* Exercises:
1. List the three counts of files changed, insertions and deletions that the patch for 238-hs-relay-stats.txt gives in its summary line.
2. In the patch for 238-hs-relay-stats.txt, which bracketed reference takes the place of "[0]" after the word "attacks"?
3. Please check each statement against the patch for 238-hs-relay-stats.txt, answering yes if it agrees and no if it does not, and quote the deciding words: (a) The status shown is Final. (b) The patch is meant to add more information about obfuscation. (c) Learning the number of hidden services can give an understanding of how widespread they are.

* Page excerpt:
Improve 238-hs-relay-stats.txt.

Add more information about obfuscation, and better format for
extra-info.

1 files changed, 101 insertions, 65 deletions

diff --git a/proposals/238-hs-relay-stats.txt b/proposals/238-hs-relay-stats.txt
index bcadd52..e7bf184 100644
--- a/proposals/238-hs-relay-stats.txt
+++ b/proposals/238-hs-relay-stats.txt
@@ -23,7 +23,7 @@ Status: Draft
    network traffic or 90% of the Tor network traffic. This info can
    also help us during load balancing, for example if we change the
    path building of hidden services to mitigate guard discovery
-   attacks [0].
+   attacks [GUARD-DISCOVERY].
 
    Also, learning the number of hidden services, can give us an
    understanding of how widespread hidden services are. It will also
@@ -31,9 +31,10 @@ Status: Draft
    network by hidden service logistics, like introduction point
    circuits etc.

* Extracted information:

Computed values

Compound  Space group  Theory  Result
orthorhombic SrCaMnSe₃  Pnma, no. 62  r2SCAN+rVV10  Ca quadrupolar coupling constant CQ (absolute value) 0.765 MHz; highest-frequency Ca NQR line 0.154 MHz; Vzz at the Mn nucleus 0.73 ×10²¹ V/m²; Mn-site field-gradient asymmetry parameter 0.21; Mn quadrupolar coupling constant CQ (absolute value) 5.81 MHz; highest-frequency Mn NQR line 1.73 MHz
rhombohedral Ca₃Hf₃WN₈  R-3m, no. 166  DFT (r2SCAN)  Hf quadrupolar coupling constant CQ (absolute value) 881 MHz; highest-frequency Hf NQR line 179 MHz; Vzz at the W nucleus 4.43 ×10²¹ V/m²; W-site field-gradient asymmetry parameter 0.00
triclinic SrSb₂F₁₂  P-1, no. 2  r2SCAN+rVV10  Sb quadrupolar coupling constant CQ (absolute value) 46.7 MHz; highest-frequency Sb NQR line 13.2 MHz
orthorhombic SrAg₂ZnAl  Imm2, no. 44  DFT (r2SCAN)  Zn quadrupolar coupling constant CQ (absolute value) 7.63 MHz; highest-frequency Zn NQR line 2.28 MHz; Vzz at the Al nucleus 1.15 ×10²¹ V/m²; Al-site field-gradient asymmetry parameter 0.97; Al quadrupolar coupling constant CQ (absolute value) 4.08 MHz; highest-frequency Al NQR line 1.09 MHz
monoclinic Na₃Mn₂SbO₆  C2/m, no. 12  r2SCAN+U  Sb quadrupolar coupling constant CQ (absolute value) 23.2 MHz; highest-frequency Sb NQR line 6.21 MHz
monoclinic CaLaPtGe₂  C2/m, no. 12  DFT (r2SCAN)  La quadrupolar coupling constant CQ (absolute value) 35.3 MHz; highest-frequency La NQR line 7.47 MHz
orthorhombic ZnGa₂Al₂  Ibam, no. 72  DFT (r2SCAN)  Ga quadrupolar coupling constant CQ (absolute value) 19.4 MHz; highest-frequency Ga NQR line 9.72 MHz; Vzz at the Al nucleus -0.76 ×10²¹ V/m²; Al-site field-gradient asymmetry parameter 0.11; Al quadrupolar coupling constant CQ (absolute value) 2.68 MHz; highest-frequency Al NQR line 0.802 MHz
hexagonal Sc₂SbSe  P-6m2, no. 187  DFT (r2SCAN)  Sb quadrupolar coupling constant CQ (absolute value) 11.4 MHz; highest-frequency Sb NQR line 3.42 MHz; Vzz at the Se nucleus -0.40 ×10²¹ V/m²; Se-site field-gradient asymmetry parameter 0.00
tetragonal BaMg₄Zn₄  P4₂/nmc, no. 137  DFT (r2SCAN)  Mg quadrupolar coupling constant CQ (absolute value) 2.21 MHz; highest-frequency Mg NQR line 0.608 MHz; Vzz at the Zn nucleus -4.46 ×10²¹ V/m²; Zn-site field-gradient asymmetry parameter 0.02; Zn quadrupolar coupling constant CQ (absolute value) 13.2 MHz; highest-frequency Zn NQR line 3.95 MHz
tetragonal Sr₂PdPt₄Ga₃  P-4m2, no. 115  DFT (r2SCAN)  Pd quadrupolar coupling constant CQ (absolute value) 15.5 MHz; highest-frequency Pd NQR line 4.65 MHz
tetragonal SrAgGaGe₂  I-4m2, no. 119  DFT (r2SCAN)  Ge quadrupolar coupling constant CQ (absolute value) 40.4 MHz; highest-frequency Ge NQR line 6.73 MHz
CsK2F3  P-3m1  DFT (r2SCAN)  K quadrupolar coupling constant CQ (absolute value) 1.64 MHz; highest-frequency K NQR line 0.819 MHz
hexagonal La₂Ni₂SbAs  P-6m2, no. 187  DFT (r2SCAN)  Sb quadrupolar coupling constant CQ (absolute value) 10.6 MHz; highest-frequency Sb NQR line 3.18 MHz; Vzz at the As nucleus -7.13 ×10²¹ V/m²; As-site field-gradient asymmetry parameter 0.00; As quadrupolar coupling constant CQ (absolute value) 53.6 MHz; highest-frequency As NQR line 26.8 MHz
tetragonal Ni₂IrPd  P4/mmm, no. 123  DFT (r2SCAN)  Pd quadrupolar coupling constant CQ (absolute value) 23.2 MHz; highest-frequency Pd NQR line 6.97 MHz
TiVB2  Amm2  DFT (r2SCAN)  V quadrupolar coupling constant CQ (absolute value) 2.27 MHz; highest-frequency V NQR line 0.487 MHz
tetragonal KNaHgTe₂  I-4m2, no. 119  r2SCAN+rVV10  Na quadrupolar coupling constant CQ (absolute value) 0.788 MHz; highest-frequency Na NQR line 0.394 MHz; Vzz at the Te nucleus -38.2 ×10²¹ V/m²; Te-site field-gradient asymmetry parameter 0.42
tetragonal Ca₂Zn₄Ga₃Al  P-4m2, no. 115  DFT (r2SCAN)  Al quadrupolar coupling constant CQ (absolute value) 5.99 MHz; highest-frequency Al NQR line 1.80 MHz
Sn(SCN)F  Pnma  r2SCAN+rVV10  N quadrupolar coupling constant CQ (absolute value) 0.849 MHz; highest-frequency N NQR line 0.677 MHz; Vzz at the S nucleus 19.8 ×10²¹ V/m²; S-site field-gradient asymmetry parameter 0.02; S quadrupolar coupling constant CQ (absolute value) 33.2 MHz; highest-frequency S NQR line 16.6 MHz
orthorhombic CrFe₁₄Ga  Cmmm, no. 65  DFT (r2SCAN)  Ga quadrupolar coupling constant CQ (absolute value) 7.11 MHz; highest-frequency Ga NQR line 3.99 MHz
monoclinic Mg₂InAlF₈  C2/m, no. 12  DFT (r2SCAN)  In quadrupolar coupling constant CQ (absolute value) 98.5 MHz; highest-frequency In NQR line 16.4 MHz; Vzz at the Al nucleus -1.51 ×10²¹ V/m²; Al-site field-gradient asymmetry parameter 0.29; Al quadrupolar coupling constant CQ (absolute value) 5.36 MHz; highest-frequency Al NQR line 1.58 MHz
GdTaSi  P4/nmm  DFT (r2SCAN)  Ta quadrupolar coupling constant CQ (absolute value) 259 MHz; highest-frequency Ta NQR line 55.4 MHz; Vzz at the Si nucleus -0.23 ×10²¹ V/m²; Si-site field-gradient asymmetry parameter 0.00
Ni2IrGe  P4/mmm  DFT (r2SCAN)  Ge quadrupolar coupling constant CQ (absolute value) 24.8 MHz; highest-frequency Ge NQR line 4.13 MHz
tetragonal Sr₂NiN₂  I4/mmm, no. 139  DFT (r2SCAN)  Ni quadrupolar coupling constant CQ (absolute value) 10.5 MHz; highest-frequency Ni NQR line 5.28 MHz; Vzz at the N nucleus -2.59 ×10²¹ V/m²; N-site field-gradient asymmetry parameter 0.06; N quadrupolar coupling constant CQ (absolute value) 1.28 MHz; highest-frequency N NQR line 0.980 MHz
tetragonal ScTiAs  I4/mmm, no. 139  DFT (r2SCAN)  Ti quadrupolar coupling constant CQ (absolute value) 12.7 MHz; highest-frequency Ti NQR line 2.67 MHz; Vzz at the As nucleus 2.30 ×10²¹ V/m²; As-site field-gradient asymmetry parameter 0.04; As quadrupolar coupling constant CQ (absolute value) 17.3 MHz; highest-frequency As NQR line 8.66 MHz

* Results of the exercise:
1.
- 1 files changed
- 101 insertions
- 65 deletions

2. [GUARD-DISCOVERY]

3.
(a) No: "Status: Draft"
(b) Yes: "Add more information about obfuscation"
(c) Yes: "understanding of how widespread hidden services are"